When designing your templates and writing HTML, it is recommended that you consider how they will work on a variety of devices. HTML is responsive by default, it is only when styles are applied that you run in to difficultly with layouts. Therefore, if you were to apply no styles to your mark up it will respond nicely whichever device you were to view it on. Obviously that is not realistic, but it is worth bearing in mind when you approach your project, and to continually try to use as few styles as possible.
Mobile First
Whether or not your project is rolling out to multiple devices from day one, it is strongly advised that you design and write your mark-up 'Mobile First'.

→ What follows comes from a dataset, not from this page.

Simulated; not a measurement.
{"property": "binding energies and charge levels of a defect pair", "host": "crystalline InGaZnO₄, with Ga and Zn ordered in rows", "formula": "InGaZnO4", "space_group": "P2/m", "defect": "Li on a site of Zn next to a vacancy of O", "symbol": "Li_Zn–v_O", "method": "The defects' values and the gaps are calculated by DFT, and not measured. The main ones are the hybrid HSE06's, with PBE0's and r²SCAN's beside them where those were obtained. The program is the DFT code, a plane-wave PAW code, at 420 eV, with one mean-value k-point in each supercell. In every functional the cell is held at r²SCAN's lattice, and the host's sites and the distances between them are r²SCAN's. At each charge r²SCAN relaxed many starts in the small cell (sites, bonds made or broken, spins and random moves), and the best of those in the main cell. HSE06 then relaxed the best few at the charges that might be stable, with further starts where a carrier might settle on one atom. PBE0, whose gap is wider, relaxed HSE06's lowest states again. Charged cells have Kumagai and Oba's correction (Phys. Rev. B 89, 195205), by our own code, with the static permittivity. Band edges are the perfect crystal's in the same functional, a hybrid's from a coarse mesh plus r²SCAN's change to a fine one, and they aren't shifted to the measured gap. As a check of the size, r²SCAN's lowest structures were relaxed again in the large cell. There is no spin–orbit coupling, dispersion term or vibrational energy. Each run's spin is collinear and fixed. Open shells with no net spin were tried only on dangling bonds in a covalent crystal, or where some moments had turned over by themselves. Holes on separate anions were mostly tried only with parallel spins, so their net spin is undecided.", "known_error": "Against 60 measured levels of pairs, most of them in Si and none a deep one in an oxide, this method's HSE06 missed by 0.09 eV on average and by at most 0.42, so close levels or spins may be in the wrong order, and 14 of the 60 came out metastable or at or beyond a band's edge. Against 18 measured binding energies HSE06 missed by 0.21 eV on average and by at most 0.74, nearly always binding too strongly. Other functionals' values weren't checked against measurements. Levels in wide-gap oxides and nitrides are probably less sure, since they move with the share of exact exchange. The large cell moved about 95% of r²SCAN's levels and bindings by 0.09 eV or less, though it tends to move a layered host's further. Searching 61 defects again, with three times the random moves, found a lower state in HSE06 for 5 of them, by 0.2 to 0.5 eV, and at 7 of 183 stable charges.", "definitions": "The two parts are nearest neighbours of their kinds of site, and an interstitial lies beside its partner or on an atom beside it. A binding energy is the separate parts' energy less the pair's, so it's positive where they attract. At a fixed charge the parts share it in the cheapest way that their counted states allow, which may leave a hole (h⁺) or an electron (e⁻) to the crystal. At a given Fermi level each has its own stable charge, and electrons come and go at that level. A neutral defect is the lowest of its neutral state and its charged ones with their carriers given to the crystal, at the band's edge or self-trapped. Each charge has the lowest sites, shape and spin that were found for it, so a level may join states on unlike sites. Levels are thermodynamic. Stable charges, structures and unlabelled values are HSE06's. A level at or just beyond an edge is of a localised state, and may lie inside the real gap, above all where HSE06's is too narrow. Another functional's values are for the same charges, from its own valence band, and may lie outside its own gap. They're left out where no such state was obtained in it, or its lowest isn't counted. A state isn't counted if a carrier has over 30% of its weight spread on the far half of the atoms, so shallow, hydrogen-like levels are missing, and such a donor or acceptor shows as charged across the gap. Nor is one in which the host breaks down at an extreme charge, by joining its anions with more holes than the parts bring or by further atoms leaving their sites, though most that have a milder charge's shape do count, as do most pairs with v_O at +2. Such states weren't searched in full. A state's energy is its cell's less the perfect cell's, with its electrons exchanged at the valence band's top and no reservoir for its atoms. Its nearest atoms are in Å from its middle. An atom's moment is the spin in its share of the cell, which can be a neighbour's dangling bond's. A small v is a vacancy.", "notes_with_values_in_HSE06_unless_they_name_another_method": [], "band_gap_eV": {"HSE06": 2.98, "PBE0": 3.68, "r2SCAN": 1.78}, "binding_energies": {"at_fixed_charge": [{"reaction": "Li_Zn(-1) + v_O(+2) → Li_Zn–v_O(+1)", "binding_eV": {"HSE06": 0.8, "PBE0": 0.8, "r2SCAN": 0.89, "r2SCAN_in_the_large_cell": 0.93}}, {"reaction": "Li_Zn(-1) + v_O(0) → Li_Zn–v_O(-1)", "binding_eV": {"HSE06": 0.12, "PBE0": 0.11, "r2SCAN": 0.06, "r2SCAN_in_the_large_cell": 0.09}}], "by_fermi_level_in_HSE06": [{"fermi_level": "the valence band's top", "reaction": "Li_Zn(+1) + v_O(+2) + 2 e⁻ → Li_Zn–v_O(+1)", "binding_eV": {"HSE06": 0.01}}, {"fermi_level": "mid-gap", "reaction": "Li_Zn(-1) + v_O(+2) → Li_Zn–v_O(+1)", "binding_eV": {"HSE06": 0.8}}, {"fermi_level": "the conduction band's bottom", "reaction": "Li_Zn(-1) + v_O(0) → Li_Zn–v_O(-1)", "binding_eV": {"HSE06": 0.12}}], "between_neutral_defects_in_HSE06": {"binding_eV": {"HSE06": 2.36}, "with_their_carriers_in_the_crystal": []}}, "stable_charges_in_HSE06": [1, -1], "charge_transition_levels": [{"transition": "(+1/-1)", "above_valence_band_eV": {"HSE06": 2.86, "PBE0": 3.25, "r2SCAN": 1.91, "r2SCAN_in_the_large_cell": 1.88}, "below_conduction_band_in_HSE06_eV": 0.12}], "levels_of_metastable_charges_between": [{"transition": "(+1/0)", "above_valence_band_eV": {"HSE06": 2.89, "PBE0": 3.28, "r2SCAN": 1.94, "r2SCAN_in_the_large_cell": 1.9}, "below_conduction_band_in_HSE06_eV": 0.09}, {"transition": "(0/-1)", "above_valence_band_eV": {"HSE06": 2.84, "PBE0": 3.22, "r2SCAN": 1.87, "r2SCAN_in_the_large_cell": 1.86}, "below_conduction_band_in_HSE06_eV": 0.14}], "parts_alone": {"Li_Zn": {"stable_charges_in_HSE06": [1, 0, -1], "charge_transition_levels": [{"transition": "(+1/0)", "above_valence_band_eV": {"HSE06": 0.19, "PBE0": 0.57}, "below_conduction_band_in_HSE06_eV": 2.79}, {"transition": "(0/-1)", "above_valence_band_eV": {"HSE06": 0.6, "PBE0": 0.98, "r2SCAN": 0.1}, "below_conduction_band_in_HSE06_eV": 2.39}]}, "v_O": {"stable_charges_in_HSE06": [2, 0], "charge_transition_levels": [{"transition": "(+2/0)", "above_valence_band_eV": {"HSE06": 2.53, "PBE0": 2.91, "r2SCAN": 1.49, "r2SCAN_in_the_large_cell": 1.46}, "below_conduction_band_in_HSE06_eV": 0.46}], "levels_of_metastable_charges_between": [{"transition": "(+2/+1)", "above_valence_band_eV": {"HSE06": 2.71, "PBE0": 3.1, "r2SCAN": 1.68, "r2SCAN_in_the_large_cell": 1.62}, "below_conduction_band_in_HSE06_eV": 0.27}, {"transition": "(+1/0)", "above_valence_band_eV": {"HSE06": 2.34, "PBE0": 2.72, "r2SCAN": 1.31, "r2SCAN_in_the_large_cell": 1.3}, "below_conduction_band_in_HSE06_eV": 0.64}]}}, "states": [{"method": "HSE06", "charge": 2, "stable_for_fermi_levels_eV": null, "net_spin_μB": 1, "structure": "One Li lies on a 5-fold site of Zn, with 4 O at 1.85 to 2.20 Å. A 4-fold site of O is empty, 2.24 Å from the Li. Its largest moments, in μB, are 0.78 on O.", "energy_eV": {"HSE06": 3679.231}, "of_which_Kumagai_Oba_correction_eV": 0.329}, {"method": "HSE06", "charge": 1, "stable_for_fermi_levels_eV": [0.0, 2.86], "net_spin_μB": 0, "structure": "One Li lies 0.36 Å from a 5-fold site of Zn, with 4 O at 1.91 to 1.97 Å. A 4-fold site of O is empty, 2.34 Å from the Li. Of the host's other atoms, these have drawn together: In–O from 3.38 to 2.38 Å.", "energy_eV": {"HSE06": 3679.084}, "of_which_Kumagai_Oba_correction_eV": -0.017, "nearest_atoms": ["Li 0.03 0.00 1.17", "O 1.61 -0.82 0.48", "O 0.07 1.92 1.20", "O -1.67 -0.96 1.02", "O 0.13 0.01 3.13", "In 1.80 -1.01 -1.89", "In -1.79 -1.04 -2.31", "In 0.00 2.09 -2.31", "O 1.56 0.85 -2.93", "O 0.03 -1.78 -3.10", "O -1.60 0.91 -3.17", "Ga 0.05 1.92 3.31", "Zn -1.63 -0.93 3.41"], "next_state_found": {"method": "HSE06", "higher_by_eV": {"HSE06": 0.04}, "net_spin_μB": 0, "structure": "One Li lies 0.44 Å from a 5-fold site of Zn, with 4 O at 1.90 to 1.96 Å. A 4-fold site of O is empty, 2.43 Å from the Li."}}, {"method": "HSE06", "charge": 0, "stable_for_fermi_levels_eV": null, "net_spin_μB": 1, "structure": "One Li lies 0.39 Å from a 5-fold site of Zn, with 4 O at 1.92 to 2.00 Å. A 4-fold site of O is empty, 2.37 Å from the Li. Its largest moments, in μB, are 0.17 on In, 0.14 on In and 0.14 on In.", "energy_eV": {"HSE06": 3681.974}, "of_which_Kumagai_Oba_correction_eV": 0}, {"method": "HSE06", "charge": -1, "stable_for_fermi_levels_eV": [2.86, 2.98], "net_spin_μB": 0, "structure": "One Li lies 0.35 Å from a 5-fold site of Zn, with 4 O at 1.92 to 2.04 Å. A 4-fold site of O is empty, 2.33 Å from the Li.", "energy_eV": {"HSE06": 3684.814}, "of_which_Kumagai_Oba_correction_eV": 0.232, "nearest_atoms": ["Li 0.01 0.01 1.16", "O 0.08 1.93 1.23", "O 1.71 -0.89 1.22", "O -1.69 -0.97 1.06", "In -1.55 -0.89 -2.07", "O 0.09 0.05 3.21", "In 0.00 1.83 -2.10", "In 1.59 -0.92 -2.12", "O 1.70 0.98 -3.18", "Ga 1.70 -0.92 3.32", "Ga 0.06 1.93 3.33", "O 0.00 -1.95 -3.34", "O -1.69 0.97 -3.34", "Zn -1.62 -0.94 3.41"], "next_state_found": {"method": "HSE06", "higher_by_eV": {"HSE06": 0.12}, "net_spin_μB": 0, "structure": "One Li lies on a 5-fold site of Zn, with 4 O at 1.93 to 2.37 Å. A 4-fold site of O is empty, 2.14 Å from the Li. Of the host's other atoms, these have drawn together: Ga–Zn from 3.31 to 2.70 Å."}}], "search": {"charges_tried": [-3, -2, -1, 0, 1, 2], "r2SCAN_relaxations_in_the_small_cell": 235, "r2SCAN_relaxations_in_the_main_cell": 24, "HSE06_relaxations": 13}, "host_crystal": {"lattice": "relaxed in r²SCAN", "primitive_cell_Å": ["6.6339 0.0247 0.0277", "-1.6478 2.8541 0.0000", "1.6985 0.9806 8.6079"], "atoms_Å": ["Ga 1.6543 2.8578 0.0470", "In 1.6927 2.8800 5.5759", "Ga 0.0327 1.9216 2.4968", "O 1.6350 2.8467 2.2002", "O 0.0520 1.9327 0.3436", "O 6.6606 1.9428 4.4664", "O 5.0066 0.9878 6.7130", "Zn 1.6929 0.9774 8.5639", "In 5.0097 2.8923 5.5897", "Zn 3.3403 1.9285 2.5878", "O 5.0529 2.9173 2.3209", "O 3.2680 1.8868 0.2505", "O 3.3670 1.9440 4.5695", "O 1.6662 0.9620 6.5822"], "static_permittivity_in_r2SCAN_xx_yy_zz": [9.2, 9.1, 17.2], "supercells": {"small": {"atoms": 84, "nearest_image_Å": 9.9}, "main": {"atoms": 168, "nearest_image_Å": 13.2, "matrix": [[-2, -3, 1], [0, 3, -1], [-1, -3, -1]], "k_point": [0.147, 0.187, -0.292]}, "large": {"atoms": 336, "nearest_image_Å": 17.3}}}, "run_times": ["search of many r²SCAN relaxations, four at a time, in the small cell, 10 runs (83 to 84 atoms): 662 to 1,456 s each on 16 vCPUs (AMD EPYC).", "r²SCAN relaxation, in the main cell, 30 runs: 73 to 242 s each on 8 vCPUs (AMD EPYC, Intel Xeon).", "HSE06 band edges, in the primitive cell (14 atoms): 20 s on 32 vCPUs (AMD EPYC).", "r²SCAN band edges, in the primitive cell, 2 runs (14 atoms): 8 to 75 s each on 32 vCPUs (AMD EPYC).", "HSE06 relaxation, in the main cell, 14 runs: 7 to 21 s each on one H100.", "r²SCAN relaxation, in the large cell: 64 s on 32 vCPUs (AMD EPYC).", "r²SCAN relaxation, in the large cell, 3 runs: 7 to 11 s each on one H100.", "PBE0 relaxation, in the main cell, 5 runs: 7 to 15 s each on one H100.", "PBE0 band edges, in the primitive cell (14 atoms): 19 s on 32 vCPUs (AMD EPYC)."]}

This means defining the most basic, linear version of your template, and then building up the design and complexity as you gain more screen real-estate on bigger devices. This means your content will be as semantic as possible, and should mean that your styles are only additive - you are not overriding existing styles to create more simple layouts.
Simple layouts
Creating templates that allow content to flow down the page means that the layout will not break, whatever the amount of content, or the width of the device. These types of template are therefore more stable and, from a development point of view, more simple to create.
Complex layouts
By adding different sub-elements to simple scrolling templates, you can create quite complex layouts, and allow more variety within the templates. This allows you to handle a wider variety of content in your app.
Other complex layouts can include columns. Using CSS3 columns (which are not particularly advanced in their capability) is currently the only really viable method. There are features in the pipeline that will make these layouts easier, eg Regions, but they're a while away from being usable.